S. Korea outlook turns grim

South Koreans face some of the most anxious and dangerous moments in their history since the Korean War. The threat this time is not of an immediate North Korean invasion. Rather it is one of domestic political and economic instability that could ultimately encourage North Korean dictator Kim Il Sung to try again.

Outwardly the government of President Chun Doo Hwan, controlled by a tight little group of generals and colonels, rules South Korea with more iron discipline than during President Park Chung Hee's 18-year reign. Behind this facade, however, the regime has alienated not only students and intellectuals but also important members of the business community whose cooperation is essential to the recovery of the Korean economy, now in deep recession.

The Chun government's relations with its principal ally, the United States, and its major economic partner, Japan, are tense and unhappy because of the unresolved fate of opposition leader Kim Dae Jung. Mr. Kim is under sentence of death after a trial that was widely regarded as unfair.

President Chun himself is accused of sitting in the Blue House, the executive mansion, enswathed in a khaki curtain. Three colonels on the Blue House staff -- Ho Hwa Pyong, Ho Sam Su, and Lee Hak Bong -- are said to have screened the President off from visitors who might give him unpleasant or unwelcome tidings. One official who formerly enjoyed private access to the President gave up trying to see him when he found, during his last visit, that one of the colonels stood by the door listening in.

It is typical of the secretive atmosphere in which South Korean government now is conducted that many journalists are uncertain whether these colonels are still on active service or have been retired, as was the practice in the past for officers assuming political duties. This correspondent was told by usually reliable sources that the colonels had been promoted to brigadier generals and then retired. But there has been no official confirmation of this.

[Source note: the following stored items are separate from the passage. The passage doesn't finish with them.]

DFT results

DFT-PBEsol predicts that Cd2HgS2Te(11-20) surface in #156 (film thickness 4.3 Å) has a theoretical direct band gap of 1.730 eV.
As measured, BN (hexagonal (h-BN), P63/mmc) has a smallest direct gap of 6.45 eV (film, doped, 300 K, photocurrent excitation spectroscopy). DFT-HSE06 gives a 2D form of BN in #187 (1-layer slab) a theoretical direct band gap of 6.080 eV.
revTPSS gives HfZrO4(001) surface in #14 (film thickness 8.0 Å) a theoretical direct band gap of 3.608 eV.
When bulk InSb (F-43m) is measured, the band gap is 0.17 eV (298 K, direct). DFT-PBEsol gives the (110) surface of zinc-blende InSb in F-43m (4.6 Å film) a theoretical direct band gap of 1.320 eV.
Experimentally, GaSe (R3m) has a band gap of 2.3 eV (film, doped, 3 layers, 77 K, Scanning tunnelling spectroscopy). r2SCAN+rVV10 predicts that a sheet of gamma-GaSe in R3m (2 layers) has a theoretical direct band gap of 1.953 eV.
HSE06@PBE gives α-CdSO4(100) surface (film thickness 6.5 Å) a theoretical direct band gap of 5.205 eV.
DFT-HSE06 predicts that TiSiC2(11-20) surface in #156 (film thickness 4.9 Å) has a theoretical direct band gap of 1.315 eV.
HSE06@PBE predicts that gamma-Y2Si2O7(010) surface in #14 (film thickness 5.4 Å) has a theoretical direct band gap of 5.426 eV.
DFT-r2SCAN gives zinc-blende TiC a theoretical direct band gap of 0.672 eV.
MS2 gives a (110) surface slab of CdSe (≈13 Å thick, Se → Te substitution at the outermost Se sites) a theoretical direct band gap of 1.101 eV.
Measurements on YNbO4 (C2/c) find a band gap of 4.4 eV (transmittance). HSE06@PBE predicts that YNbO4 in #13 has a theoretical direct band gap of 5.741 eV.
Measurements on ZnSnP2 (I-42d) find a band gap of 1.45 eV (chalcopyrite). DFT-PBE predicts that chalcopyrite ZnSnP2 has a theoretical direct band gap of 0.924 eV.
Experiment gives Sb4S3Se3 (alloy, Pnma) a band gap of 1.33 eV (nanostructure, optical absorption). rev-vdW-DF2 predicts that a sheet of Sb4S3Se3 in Pmc21 (1 layer) has a theoretical direct band gap of 1.133 eV.
Experiment gives bulk Ag3PS4 (Pmn21) an optical gap of 2.43 eV (at room temperature, by diffuse reflectance). HSE06@PBE gives the (100) surface of Ag3PS4 in Pmn21 (7.5 Å film) a theoretical direct band gap of 3.302 eV.
DFT-PBE predicts that LiSbTe2(11-20) surface in #164 (film thickness 8.5 Å) has a theoretical direct band gap of 0.657 eV.
In the lab, bulk Sb2Se3 (orthorhombic, Pnma) shows a smallest direct gap of 1.17 eV (298 K). PBE+D3(BJ) gives a 2D form of Sb2Se3 in #62 (2 monolayers) a theoretical direct band gap of 0.877 eV.
As measured, TiO2 (anatase, I41/amd) has a smallest direct gap of 3.5 eV. DFT-HSE06 predicts that TiO2-II in Pbcn has a theoretical direct band gap of 4.190 eV.
Experiment gives bulk AlAs (F-43m) a smallest direct gap of 3.0 eV (298 K). GLLB-SC gives AlAs(001) surface in #205 (film thickness 3.5 Å) a theoretical direct band gap of 3.793 eV.
Experiment gives MgZnO2 (alloy, P63mc) a band gap of 4.5 eV (film). DFT-HSE06 predicts that MgZnO2(110) surface in #123 (film thickness 12.7 Å) has a theoretical direct band gap of 4.360 eV.
DFT-HSE06 predicts that SiSn(100) surface in #51 (H-terminated 4.1 Å slab) has a theoretical direct band gap of 2.650 eV.
HSE06@PBE predicts that NbSeSBr2 in C2/m has a theoretical direct band gap of 1.799 eV.
Experimentally, GaP0.5As0.5 (alloy, F-43m) has a smallest direct gap of 2.04 eV (polycrystal, 1e+17 carriers per cm³, 300 K, electroreflectance). DFT-PBEsol gives Ga2PAs(11-20) surface in #156 (film thickness 5.9 Å) a theoretical direct band gap of 1.326 eV.
HSE06@PBE predicts that Ge2Sb4SeTe7 in Cm (remark: doubtful: the step to a band edge, which was taken from another method's bands, may not hold here) has a theoretical direct band gap of 0.426 eV.
PBE+D3(BJ) predicts that a 2D form of Bi2Sb2S3Te2Se in #8 (2 monolayers) has a theoretical direct band gap of 0.462 eV.
DFT-PBE predicts that BaSrO2 in #123 has a theoretical direct band gap of 2.329 eV.
Experimentally, CuInSe2 (I-42d) has a band gap of 1.02 eV (chalcopyrite, 300 K). DFT-r2SCAN gives chalcopyrite CuInSe2 (remark: doubtful: the gap is so narrow that the bands may be crossed or inverted) a theoretical direct band gap of 0.041 eV.
As measured, SiO2 (P42/mnm) has an optical gap of 8.75 eV (single crystal, 290 K, optical absorption threshold). HSE06@PBE gives SiO2 in #82 a theoretical direct band gap of 7.469 eV.
DFT-HSE06 gives a 2D form of Sn3SeS5 in #146 (1-layer slab) a theoretical direct band gap of 2.495 eV.
PBEsol+D3 predicts that a 2D form of Mg2SnBr6 in #12 (1-layer slab) has a theoretical direct band gap of 3.185 eV.
Experimentally, MgSe (F-43m) has a band gap of 4.05 eV (zinc blende, 300 K). DFT-PBEsol gives zinc-blende MgSe a theoretical direct band gap of 2.531 eV.
DFT-r2SCAN gives K2CdZnBi2(11-20) surface in #187 (film thickness 9.6 Å) a theoretical direct band gap of 0.869 eV.
PBE+D2 gives a 2D form of InGaS2 in #156 (1-layer slab) a theoretical direct band gap of 2.109 eV.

What started out, for instance, as a firm, simple order last September for a reorganization that would have just one company manufacturing passenger cars, instead of three, and just one company making heavy electric power-generating equipment, instead of two, has become entangled in the complexities of financing and of unscrambling the international connections that each of these companies had.

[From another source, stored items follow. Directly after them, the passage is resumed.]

First-principles data

## TaC in Fm3̄m, #225, N bound to the Ta vacancy, N with 5 Ta in its first shell, host C relaxed away from lattice positions, Ta vacancy formation included, NH₃ dissociating into dissolved N and free H₂, elemental Ta reference
r²SCAN+rVV10 on rescaled r²SCAN geometries results
remark: not checked against measurements
solution energy (without zero-point energy): 5.59 eV
solution energy (with zero-point energy from r2SCAN): 5.15 eV

## Si₃₆O₇₅H₆ model of amorphous SiO₂ with a 1:6 OH-to-Si ratio, one He atom, lowest-energy site in one cell, centered 2.98 Å from the nearest atom of the pristine glass, shortest contact He–O 2.98 Å
r²SCAN+rVV10 results
remark: not checked against measurements; the glass is a bond-switching model
solution energy (from the free gas, negative if bound): -0.04 eV
zero-point correction to the solution energy: 0.01 eV

## Al₃Sc in Pm3̄m, #221, Sc-site Mn (Mn_Sc), rich limits from the elemental reference phases or the onset of spontaneous vacancy formation, neglecting secondary compound phases
optB86b-vdW on r²SCAN geometries results
remark: not checked against measurements
solution energy (Al-rich, Mn from bulk Mn): 0.17 eV
solution energy (Sc-rich, Mn from bulk Mn): 2.09 eV

## NiAl in Pm3̄m, #221, Ni-site Na (Na_Ni)
RPBE on r²SCAN geometries results
remark: not checked against measurements
solution energy (against bulk Na and bulk Ni): 3.29 eV

## Ni2Si in Pnma, H trapped at a vacancy of Ni, the lowest of the inequivalent Ni sites, H next to 2 Ni and 1 Si, including the vacancy's formation, H taken from H2 gas, removed Ni referred to the pure element
r2SCAN meta-GGA results
remark: not checked against measurements
solution energy (without zero-point energy): 1.79 eV
solution energy (with zero-point energy): 1.83 eV

## isolated Sn atom dissolved in a-SiOₓ of composition x = 1.5, charge state +1, E_F at midgap, averaged over the lowest-energy site of each cell
DD-PBE0 on r²SCAN geometries results
remark: not checked against measurements; the glass is a bond-switching model
solution energy (against a free Sn atom): -0.20 eV

## amorphous HfO₂ with one added Rh atom, charge state -1, E_F at midgap, averaged over the lowest-energy site of each cell
DD-PBE0 on r²SCAN geometries results
remark: not checked against measurements; a learned potential made the glass; the glass settled further in some cells
solution energy (against a free Rh atom): -1.35 eV

## Si₄₀O₄₀N₁₈C₁₀H₁₄ model of amorphous SiOCN with 11 at.% hydrogen, one NO molecule, lowest-energy site in one cell, centered 2.69 Å from the nearest atom of the pristine glass, shortest contact N–H 2.44 Å
r²SCAN+rVV10 results
remark: not checked against measurements; the glass is a bond-switching model; the search can miss sites where the gas takes an electron or reacts
solution energy (from the free gas, negative if bound): -0.38 eV
zero-point correction to the solution energy: 0.02 eV

## OsAl in Pm3̄m, #221, N interstitial (Nᵢ), most favorable position, N surrounded by 2 Al and 4 Os atoms, supplied by NH₃ decomposition with H₂ evolution
r²SCAN+rVV10 on rescaled r²SCAN geometries results
remark: not checked against measurements
solution energy (without zero-point energy): 1.89 eV
solution energy (with zero-point energy from r2SCAN): 1.48 eV

## an extra Mg atom in organosilicate glass (SiCOH) with one methyl group to three Si, charge +2, Fermi level at mid-gap, mean over cells' lowest sites
r2SCAN meta-GGA results
remark: not checked against measurements; the glass is a bond-switching model
solution energy (against bulk Mg): 0.48 eV
solution energy (against a free Mg atom): -1.23 eV

## NiSi in Pnma, #62, Ni-site Al (Al_Ni), rich limits from the elemental reference phases or the onset of spontaneous vacancy formation, neglecting secondary compound phases
r2SCAN meta-GGA results
remark: not checked against measurements
solution energy (Ni-rich, Al from bulk Al): 2.26 eV
solution energy (Si-rich, Al from bulk Al): 1.32 eV

## TaN in P6̄m2, #187, F bound to the N vacancy, 6 Ta and 8 N around F, counting N vacancy formation relative to pure N, F supplied by HF with loss of H₂
PBEsol on rescaled r²SCAN geometries results
remark: not checked against measurements
solution energy (without zero-point energy): 5.81 eV
solution energy (with zero-point energy from r2SCAN): 5.76 eV

## amorphous CaMgSi₂O₆ with one added Na atom, charge state +1, E_F at midgap, averaged over the lowest-energy site of each cell
HSE06 on r²SCAN geometries results
remark: not checked against measurements; a learned potential made the glass
solution energy (against a free Na atom): -2.98 eV

## glassy Nb₂O₅, one Ne atom, lowest-energy site in one cell, centered 2.88 Å from the nearest atom of the pristine glass, shortest contact Ne–O 2.89 Å
r²SCAN+rVV10 results
remark: not checked against measurements; a learned potential made the glass
solution energy (from the free gas, negative if bound): -0.15 eV
zero-point correction to the solution energy: 0.01 eV

## Mo in Im-3m, Ru on Mo's site
RPBE on r²SCAN geometries results
remark: not checked against measurements
solution energy (against bulk Ru): 0.59 eV

## Ta in Im3̄m, #229, F interstitial (Fᵢ), lowest-energy site, F coordinated by 6 Ta, F from HF with H₂ released
PBEsol on rescaled r²SCAN geometries results
remark: not checked against measurements
solution energy (without zero-point energy): 1.53 eV
solution energy (with zero-point energy from r2SCAN): 1.48 eV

A foreign news agency was assured one day that South Korea's existing two news agencies would not be merged, only to find two days later that the merger was to take place. Newspapers running profitable radio stations have been divested of these stations, with compensation deferred for three years and then to be paid out in installments over a five-year period. With inflation exceeding 30 percent last year, the arrangement is close to confiscatory. Businessmen complain that they no longer know who to go to in order to obtain firm, irrevocable decisions. Government ministries wait for decisions to come from the Blue House, but these decisions are frequently contradictory and have to be reversed because they were not sufficiently thought through in the first place.

The reorganization of the news media which, the government claims, the media itself is carrying out on a voluntary basis, seems designed to turn the media as a whole, already under draconian censorship and official guidance, into a pliable tool of government policy. There will be but one television network, a public corporation. There will be but one news agency. There will be but one provincial newspaper per province. Eight newspapers with national circulation will continue to be published in Seoul.

What many Korean observers find most disturbing is that these changes, along with reorganization of voluntary organizations and a host of new legislation still in the pipeline, are not taking place as a result of broadbased popular discussion as promised by the President.

Rather, they seem to be the handiwork of a small, almost conspiratorial group of close collaborators of President Chun, most of them colonels. There is no certainty that the officer corps as a whole is behind these changes or thinks that Army officers should be so closely involved in politics. In fact, rumors have been circulating for some time that a disturbance of some kind took place not long ago at the Korean Military Academy, protesting the political role that some Army officers have assumed. The commandant of the academy, Gen. Kim Bok Dong, was one of the original supporters of the Dec. 12, 1979, coup by which General Chun began his ascent to the presidency. But General Kim is now said to be strongly of the view that military officers should stick to military duties.

"If the Army is disunited, South Korea is lost," exclaimed on intellectual who still thinks that the country's only viable choice is to stay with President Chun. He and many others believe that the country can ill afford another cop and that it is equally unrealistic to expect an early restoration of democracy through free elections.

"South Korea needs strong government," says this thinker. "But President Chun must divest himself of his human curtain -- a curtain he himself promised he would never put up. He cannot try to do everthing at once. He must take the people into his confidence, and carry out step by step only the most urgent and essential tasks required to put our economy back on the road."